Here, using selftest bpf_iter subtest bpf_sk_storage_map,
I hacked the kernel with ktime_get_mono_fast_ns()
to collect the time when a bucket was locked
during bpf_iter prog traversing that bucket. This way,
the maximum incurred delay was measured w.r.t. the
number of elements in a bucket.
    # elems in each bucket          delay(ns)
      64                            17000
      256                           72512
      2048                          875246

The potential delays will be further increased if
we have even more elemnts in a bucket. Using rcu_read_lock()
is a reasonable compromise here.

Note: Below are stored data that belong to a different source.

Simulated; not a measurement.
{"formula": "Sr2ZrIrO6", "space_group": "I4/m", "property": "relaxed structure and formation energy", "method": {"name": "r²SCAN", "program": "our DFT code", "known_error": "On oxides and halides in our tests, it missed measured formation enthalpies by 0.07 eV per atom and volumes by 1% on average. Its competing phases and elements may have used any of our builds. Put on one zero, their energies agreed within 0.13 meV per atom in nine of ten, but about one magnetic run in fifty ended in another state."}, "notes": ["The values with spin–orbit coupling rest on a further run, with no atom moved and the spins started along c. All the others leave it out. In our tests on six compounds, our DFT code and VASP differed by 0.01 eV per atom on average in the coupling's effect on the formation energy.", "The hull is built from a list of measured and predicted phases of these elements, in the same method. Most of those were relaxed by a learned potential and then loosely by DFT, which in a few left the potential's cell as it was.", "In our tests the cohesive energies of 22 transition metals missed by 0.4 eV per atom on average, and a compound carries its elements' errors in proportion.", "The states at the Fermi level are averaged over about 0.1 eV.", "A label such as O1 counts that element's sites, in the structure's order.", "Without a U, r²SCAN can turn an insulating oxide or halide with moments into a metal.", "The magnetic orders were compared without spin–orbit coupling, which is strong on Ir, and can change which is lowest.", "r²SCAN can give a metal moments that are too large, or that the real one lacks, and can choose the wrong order."], "caution": "Some of these results are doubtful; see the notes after them.", "values": {"formation_energy_eV_per_atom": -2.722, "energy_above_hull_meV_per_atom": 0, "cohesive_energy_eV_per_atom": 6.07, "band_gap_eV": 0.0, "states_at_fermi_level_per_eV_per_atom": 0.33, "unenhanced_sommerfeld_coefficient_mJ_per_K2_per_mol_of_atoms": 0.78, "density_g_per_cm3": 7.06, "volume_Å3_per_atom": 13.05, "magnetic_order": "ferromagnetic", "kind_of_order_is_decided_in_this_method": true, "net_moment_μB_per_formula_unit": 1.0, "formation_energy_with_spin_orbit_eV_per_atom": -2.739, "band_gap_with_spin_orbit_eV": 0.0, "states_at_fermi_level_with_spin_orbit_per_eV_per_atom": 0.39, "dimensions_of_bonding": 3, "is_polar": false, "nearest_neighbours_Å": {"Ir–O": 1.99, "Zr–O": 2.07, "Sr–O": 2.64}, "neighbours": {"Sr": "12 O (4 at 2.64, 4 at 2.83 and 4 at 3.09 Å) [SrO₁₂ cuboctahedron]", "Zr": "6 O at 2.07 Å [ZrO₆ octahedron]", "Ir": "6 O (4 at 1.99 and 2 at 2.00 Å) [IrO₆ octahedron]", "O1": "1 Ir at 2.00 Å, 1 Zr at 2.07 Å (Ir–O–Zr 180°) and 4 Sr at 2.83 Å", "O2": "1 Ir at 1.99 Å, 1 Zr at 2.07 Å (Ir–O–Zr 161°) and 4 Sr (2 at 2.64 and 2 at 3.09 Å)"}, "shortest_distances_of_other_pairs_Å": {"Sr–Zr": 3.49, "Sr–Ir": 3.49}, "lowest_mixture_of_other_formulas": [{"formula": "SrIrO3", "space_group": "Cmcm", "share_of_atoms": 0.5, "formation_energy_eV_per_atom": -1.845, "structure_is_by_analogy": true}, {"formula": "SrZrO3", "space_group": "Pnma", "share_of_atoms": 0.5, "formation_energy_eV_per_atom": -3.592, "structure_is_from": "the Materials Project"}], "energy_above_that_mixture_meV_per_atom": -3}, "structure": {"cell": {"a": 5.663, "c": 8.141}, "sites": [["Sr", "4d", 0, 0.5, 0.25], ["Zr", "2a", 0, 0, 0], ["Ir", "2b", 0, 0, 0.5], ["O", "4e", 0, 0, 0.2538], ["O", "8h", 0.2142, 0.2959, 0]], "relaxed_in": "r²SCAN", "before_relaxation": {"source": "a calculated one, made by putting other elements into a structure from the Materials Project or the Crystallography Open Database and relaxing it with the learned potential PET-OMat", "space_group": "I4/m", "cell": {"a": 5.721, "c": 8.19}, "sites": [["Sr", "4d", 0, 0.5, 0.25], ["Zr", "2a", 0, 0, 0], ["Ir", "2b", 0, 0, 0.5], ["O", "4e", 0, 0, 0.2539], ["O", "8h", 0.2128, 0.2956, 0]]}}, "notes_on_the_results": {"notes": ["A learned potential took the relaxation's first steps, and DFT finished it. Its relaxation looked for no distortion of lower symmetry, except any that an order of spins or orbitals brings. A separate calculation of its harmonic phonons, in the same method, gave an imaginary mode. That may mean that the crystal would distort at 0 K, but in a metal or a magnet it can also be only an error of that calculation. These values are for the structure as given.", "Through its 12 O, Sr shares faces with 6 Sr, 4 Zr and 4 Ir, and corners with 12 Sr. Through its 6 O, Zr shares faces with 8 Sr, and corners with 6 Ir. Through its 6 O, Ir shares faces with 8 Sr, and corners with 6 Zr.", "The formation energy is relative to fcc Sr (ferromagnetic in r²SCAN, unlike the real metal; the moments lower that metal by about 8 meV per Sr atom), ω-Zr (lower in r²SCAN than its usual form), fcc Ir and O₂ molecules.", "Another structure of this formula, one built by analogy with a form of Sr₂LuIrO₆, in space group P2_1/c, lies 2 meV per atom below the crystal, which counts as a tie, and has nearly the same volume.", "The Ir ions lie on a symmetry axis and, by a rough count from the net moment, may have their d level partly filled. Uniform strains that split it led to no clearly lower state, but no run started from a Jahn–Teller distortion that alternates from ion to ion. So r²SCAN could have missed a gap that needs such a distortion, or an order of the orbitals or charges.", "Spin–orbit coupling takes its largest spin moment from 0.46 to 0.15 μB."]}, "run_times": {"relaxation_and_ground_state": ["The learned potential PET-MAD, first guess at the structure, which DFT may not use (10 atoms): 18 s on 4 vCPUs (AMD EPYC).", "Our DFT code, r²SCAN single point, 11 runs (10 atoms): from 7 s (4×4×4 k-mesh, spin-polarised) to 20 s (256 k-points, spin-polarised, light settings) on 4 vCPUs, summing to 2.2 min.", "Our DFT code, r²SCAN single point, 9 runs (spin-polarised): from 5 s (20 atoms, 100 k-points, light settings) to 77 s (20 atoms, 512 k-points) on 16 vCPUs (AMD EPYC), summing to 2.9 min.", "Our DFT code, r²SCAN relaxation, 5 runs (spin-polarised): from 9 s (10 atoms, 300 k-points, 6 steps) to 3.7 min (40 atoms, 256 k-points, 4 steps) on 16 vCPUs (AMD EPYC), summing to 13 min.", "Our DFT code, r²SCAN single point (20 atoms, 32 k-points, spin-polarised): 9 s on 16 vCPUs (AMD EPYC).", "Our DFT code, r²SCAN relaxation, 2 runs (20 atoms, spin-polarised): 65 s (168 k-points, 6 steps) and 87 s (360 k-points, 3 steps) on 16 vCPUs (AMD EPYC).", "Our DFT code, r²SCAN single point with band energies, 2 runs (10 atoms, 1,024 k-points, spin-polarised): 13 s (bands at 11 k-points) and 21 s (bands at 242 k-points) on 16 vCPUs (AMD EPYC).", "Our DFT code, r²SCAN single point with density of states (10 atoms, 5×5×5 k-mesh, 10×10×10 k-mesh for the density of states, spin-polarised): 9 s on 16 vCPUs (AMD EPYC).", "Our DFT code, r²SCAN+SOC single point with density of states (10 atoms, 5×5×5 k-mesh, 10×10×10 k-mesh for the density of states): 1.8 min on 16 vCPUs (AMD EPYC).", "Together these used 5.8 vCPU-hours."]}}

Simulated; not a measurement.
{"formula": "BaLa2Sc2O7", "space_group": "P4_2/mnm", "property": "dielectric response", "method": {"name": "r²SCAN perturbation theory, at 0 K", "program": "dft", "known_error": "In our tests against measurements, in r²SCAN, electronic permittivities under 5, in transition metals' compounds, were typically 10% off (4 crystals), and static ones from 20 to 40 were 16% off (20, mostly measured at room temperature)."}, "notes": ["The indices and the reflectance, at normal incidence, hold well below the gap and above the vibrations, and the polarisability is by Clausius and Mossotti's relation. A single permittivity is a mean over directions, and the single index and the reflectance follow from the mean electronic permittivity. The principal indices are listed lowest first, and the birefringence is their spread.", "Tensors have x along a and y in the plane of a and b, and a Born tensor is that of the atom at its site's listed position, with a row for each direction of the field. An element's sites are numbered in the structure's order.", "The listed frequencies are harmonic, at Γ and transverse, with each degenerate set given once. Stability away from Γ wasn't calculated.", "The remaining notes are on the crystal's structure and ground state.", "The gap in r²SCAN is typically 20 to 30% too narrow, by our tests."], "structure": {"cell": {"a": 5.824, "c": 20.665}, "sites": [["Ba", "4f", 0.2417, 0.2417, 0], ["La", "8j", 0.23, 0.23, 0.1836], ["Sc", "8j", 0.2443, 0.2443, 0.4007], ["O", "4e", 0, 0, 0.0941], ["O", "4e", 0, 0, 0.3759], ["O", "4g", 0.2814, 0.7186, 0], ["O", "8h", 0, 0.5, 0.11], ["O", "8j", 0.305, 0.305, 0.2921]], "relaxed_in": "r²SCAN", "starting_structure": "a calculated one from the Materials Project"}, "values": {"static_permittivity": 25.0, "electronic_permittivity": 4.43, "ionic_permittivity": 20.5, "refractive_index": 2.1, "principal_refractive_indices": [2.104, 2.104, 2.107], "birefringence": 0.003, "reflectance_below_the_gap": 0.127, "electronic_polarisability_Å3_per_formula_unit": 22.3, "static_permittivity_tensor": [[24.9, 0, 0], [0, 24.9, 0], [0, 0, 25.2]], "electronic_permittivity_tensor": [[4.43, 0, 0], [0, 4.43, 0], [0, 0, 4.44]], "born_charges_e": [{"site": "Ba", "mean": 2.78, "tensor": [[2.78, 0.13, 0], [0.13, 2.78, 0], [0, 0, 2.8]]}, {"site": "La", "mean": 4.02, "tensor": [[3.94, 0.21, 0.09], [0.21, 3.94, 0.09], [-0.05, -0.05, 4.19]]}, {"site": "Sc", "mean": 4.0, "tensor": [[4.04, -0.02, 0.04], [-0.02, 4.04, 0.04], [-0.09, -0.09, 3.91]]}, {"site": "O1", "mean": -2.75, "tensor": [[-2.9, 0.49, 0], [0.49, -2.9, 0], [0, 0, -2.45]]}, {"site": "O2", "mean": -2.7, "tensor": [[-3.08, -0.35, 0], [-0.35, -3.08, 0], [0, 0, -1.94]]}, {"site": "O3", "mean": -2.66, "tensor": [[-2.05, -0.04, 0], [-0.04, -2.05, 0], [0, 0, -3.89]]}, {"site": "O4", "mean": -2.7, "tensor": [[-2.92, -0.48, 0], [-0.52, -3.08, 0], [0, 0, -2.09]]}, {"site": "O5", "mean": -2.65, "tensor": [[-2.35, 0.04, -0.36], [0.04, -2.35, -0.36], [-0.31, -0.31, -3.27]]}], "infrared_active_frequencies_cm-1": [53, 83, 95, 122, 137, 140, 155, 168, 174, 186, 227, 247, 252, 256, 263, 276, 278, 299, 314, 319, 347, 379, 397, 475, 494, 506, 507, 526, 635, 695], "permittivity_that_each_adds": [0.0, 0.67, 0.05, 2.01, 0.0, 0.05, 0.19, 7.19, 0.48, 0.46, 0.39, 0.0, 0.33, 0.02, 1.54, 0.23, 2.24, 1.66, 0.0, 2.01, 0.0, 0.06, 0.05, 0.05, 0.16, 0.09, 0.2, 0.34, 0.02, 0.0], "other_optical_frequencies_cm-1": [55, 79, 85, 85, 90, 96, 97, 98, 104, 109, 111, 113, 116, 118, 121, 131, 141, 141, 152, 157, 163, 165, 172, 176, 182, 193, 195, 198, 215, 215, 229, 230, 234, 236, 253, 254, 255, 263, 270, 282, 284, 291, 297, 314, 314, 334, 335, 343, 351, 357, 366, 369, 379, 397, 400, 403, 405, 413, 416, 426, 431, 465, 466, 484, 495, 499, 500, 507, 525, 604, 664, 706], "highest_polar_longitudinal_frequency_cm-1": 695}, "ground_state": {"method": "r²SCAN", "program": "dft", "energy_above_hull_meV_per_atom": 0, "magnetic_order": "none"}, "notes_on_the_results": {"notes": ["Of the 20.5 that the ions add to the mean permittivity, 7.19 comes from the vibration at 168 cm⁻¹ (kinetic energy 49% O, 29% La and 19% Sc), 2.24 from that at 278 cm⁻¹ (67% O and 25% Sc) and 2.01 from that at 122 cm⁻¹ (74% Ba, 14% O and 10% La). The lowest vibration that adds 0.1 or more is at 83 cm⁻¹ (71% Ba and 25% La), and adds 0.67. The polar vibrations' mean frequency, weighted by what each adds and taken over inverse squares, is 179 cm⁻¹.", "The lowest optical vibration's kinetic energy is 57% Ba, 20% La, 13% Sc and 11% O, and the highest one's 100% O.", "The structure's symmetry forbids piezoelectricity."]}, "run_times": {"this_property": ["r²SCAN DFPT Γ-point phonons, permittivity and Born charges with their ground state (48 atoms, 16 k-points, further k-points of its own for the field's response): 2.5 min on 16 vCPUs (AMD EPYC)."]}}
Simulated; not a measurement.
{"material": "amorphous Y₃₈Zn₃₆Si₂₆ oxide", "nominal_atomic_percent": {"O": 59.18, "Si": 10.61, "Y": 15.51, "Zn": 14.69}, "how_its_cells_were_made": "The learned potential PET-MAD-S 1.6 cooled 6 melts of about 102 atoms (starting temperature 3500 to 4200 K) at 78 to 92 K/ps, with its pressure corrected to DFT's, to 45% of their starting temperature, and then to 300 K in a few ps. VASP, in r²SCAN+rVV10 without spin, then relaxed each glass's atoms and volume at 0 K. Springs kept the hot anions from pairing. So fast a quench leaves more disorder than a real glass has, and the composition may really crystallise or unmix.", "cell": "Number 6 of 6. One cell's values scatter about the glass's.", "atoms_in_the_cell": {"O": 61, "Si": 11, "Y": 16, "Zn": 15}, "structure": {"method": "A learned potential's quench, last relaxed in r²SCAN+rVV10 by our DFT code.", "cubic_cell_side_angstrom": 11.036, "positions_angstrom": {"O": [[2.19, 4.71, 9.04], [7.63, 10.6, 8.63], [1.57, 0.97, 4.61], [3.92, 9.5, 9.0], [0.93, 8.79, 9.67], [4.0, 3.88, 6.42], [1.53, 5.77, 5.96], [7.06, 6.8, 3.84], [3.37, 1.44, 2.62], [0.24, 9.26, 4.48], [0.5, 10.86, 2.37], [3.56, 1.5, 8.29], [10.53, 9.78, 7.56], [3.37, 6.99, 7.71], [9.65, 8.94, 2.59], [8.12, 9.9, 5.43], [5.75, 5.68, 7.11], [8.03, 4.87, 1.74], [9.9, 1.02, 5.93], [2.01, 3.89, 4.03], [8.14, 1.01, 10.82], [9.18, 3.6, 10.43], [9.48, 6.67, 4.5], [0.15, 7.21, 7.76], [2.26, 9.46, 6.83], [9.98, 4.85, 8.26], [2.9, 10.47, 0.47], [0.4, 3.2, 6.36], [7.09, 7.75, 1.03], [1.67, 3.78, 1.24], [8.21, 1.13, 3.22], [5.93, 1.55, 9.53], [0.43, 5.48, 2.76], [10.18, 6.31, 0.35], [9.39, 8.25, 9.42], [0.71, 0.84, 10.18], [3.55, 7.57, 4.84], [4.55, 8.27, 2.46], [5.85, 10.95, 2.36], [9.82, 3.43, 3.56], [1.13, 8.31, 1.98], [4.09, 0.98, 5.12], [6.67, 2.17, 5.2], [6.22, 8.11, 8.07], [7.61, 3.51, 8.43], [7.89, 4.67, 5.34], [9.89, 2.17, 8.32], [2.66, 7.04, 0.04], [3.22, 5.54, 2.43], [3.05, 10.0, 3.62], [5.33, 4.39, 3.69], [1.06, 0.95, 7.35], [6.26, 2.68, 1.55], [3.72, 2.05, 10.94], [7.94, 6.97, 6.55], [5.28, 5.3, 0.37], [10.54, 2.01, 1.41], [5.27, 9.42, 4.92], [6.24, 10.29, 10.81], [7.47, 6.23, 9.2], [4.81, 3.76, 9.26]], "Si": [[6.99, 0.37, 9.85], [0.2, 9.34, 2.82], [4.4, 2.19, 9.47], [4.12, 8.8, 3.97], [7.98, 6.27, 5.07], [3.03, 0.56, 3.98], [10.76, 8.54, 8.58], [1.85, 4.68, 2.6], [6.85, 6.66, 7.73], [10.79, 1.85, 6.99], [9.17, 3.56, 8.8]], "Y": [[4.39, 8.82, 7.02], [10.2, 4.12, 1.36], [3.51, 5.36, 4.91], [6.81, 3.96, 10.76], [10.33, 1.29, 3.6], [2.63, 2.21, 6.33], [8.84, 6.97, 2.11], [6.61, 0.14, 4.54], [3.2, 4.84, 10.92], [7.29, 8.5, 9.9], [2.11, 10.72, 8.99], [6.27, 3.57, 6.7], [7.56, 3.36, 3.51], [5.53, 6.15, 2.27], [1.62, 1.27, 1.0], [10.9, 4.84, 4.87]], "Zn": [[9.46, 6.23, 9.56], [2.9, 8.72, 1.22], [8.82, 10.58, 7.06], [3.0, 7.87, 9.41], [0.7, 7.45, 0.25], [9.39, 8.73, 4.74], [0.83, 10.4, 5.96], [4.49, 0.36, 0.96], [0.85, 5.3, 7.86], [7.33, 1.02, 1.55], [1.74, 7.61, 6.54], [6.21, 9.26, 1.68], [4.68, 2.85, 2.74], [10.02, 1.33, 10.64], [3.83, 5.11, 7.98]]}}, "density": {"method": "The volume that VASP's r²SCAN+rVV10 gave after the learned potential's quench.", "known_error": "It was 4% from the measured density (root mean square) in 45 oxide glasses and dense films.", "g_per_cm3": 4.56}, "thermal_conductivity": {"method": "Calculated by the harmonic theory of Allen and Feldman, in r²SCAN+rVV10 without spin, by our plane-wave PAW DFT code. That relaxed the cell's atoms again at its volume, to 0.003 eV/Å, and found its force constants by perturbation theory, at 500 eV and Γ. They were interpolated to 4×4×4 wavevectors, with the long-ranged forces of the Born charges. A mode's diffusivity sums its couplings to the others by the heat flux, and we gave that sum's delta function a Gaussian's standard deviation of 1 meV, which is four spacings of the lower half of the modes. The modes have Bose–Einstein statistics, and the structure is frozen at every temperature. Anharmonicity, the long free paths of sound waves, any electrons' heat and a film's interfaces are left out.", "known_error": "It usually reads low, and it failed its check on films. For about 55 bulk oxide glasses at room temperature, it gave a median 0.8 of the measured value, and 0.65 to 1.1 for eight in ten. About a quarter of those were measured as diffusivities, which we multiplied by our own heat capacities. For 19 oxide and nitride films the median was 0.8 too, but that range was 0.5 to 1.6, and it predicted the changes between one laboratory's films no better than assuming none. In–Zn and In–Ga–Zn oxides read 0.45 to 0.75, and no oxide of Hf or Zr could be checked. Other temperatures are nearly unchecked, and the cold values can be much lower still, as Si₃N₄'s was at 100 K.", "at_300_k_w_per_m_k": 0.783, "along_x_y_and_z_at_300_k_w_per_m_k": [0.776, 0.781, 0.791], "by_temperature_w_per_m_k": {"100 K": 0.454, "150 K": 0.593, "200 K": 0.682, "250 K": 0.741, "300 K": 0.783, "400 K": 0.834, "500 K": 0.863, "600 K": 0.881}}, "dielectric_response": {"method": "Perturbation theory in r²SCAN+rVV10 by our DFT code, on a shifted 2×2×2 mesh, with the ions' part from the harmonic modes at Γ. One soft mode can dominate that part in a cell.", "known_error": "These weren't themselves checked against measurements. In 356 oxide cells both constants were a median 2% above those of a method in VASP, whose static constant erred by about 25% against measured oxides. That one was 1.6 to 1.8 times too high for five of nine films with much La or Zr, and only 0.4 to 0.6 of the four highest measured constants, those of Nb₂O₅, SrTa₂O₆, LaLuO₃ and a bismuth borate.", "electronic_dielectric_constant": 3.4, "static_dielectric_constant": 13.0, "mean_born_charges_e": {"O": -2.04, "Si": 3.15, "Y": 3.67, "Zn": 2.05}}, "run_times": ["r²SCAN+rVV10 relaxation, perturbation theory with a field and Allen–Feldman sums in our DFT code (103 atoms): 598 s on 16 vCPUs (AMD EPYC)."]}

It may lose some precision, e.g.,
access stale sockets, but it will not hurt performance of
bpf program or user space application which also tries
to get/delete or update map elements.

Cc: Martin KaFai Lau <kafai@fb.com>
Acked-by: Song Liu <songliubraving@fb.com>
Signed-off-by: Yonghong Song <yhs@fb.com>
---
 net/core/bpf_sk_storage.c | 21 ++++++++-------------
 1 file changed, 8 insertions(+), 13 deletions(-)

Changelog:
 v1 -> v2:
   - added some performance number. (Song)
   - tried to silence some sparse complains. but still has some left like
       context imbalance in "..." - different lock contexts for basic block
     which the code is too hard for sparse to analyze. (Jakub)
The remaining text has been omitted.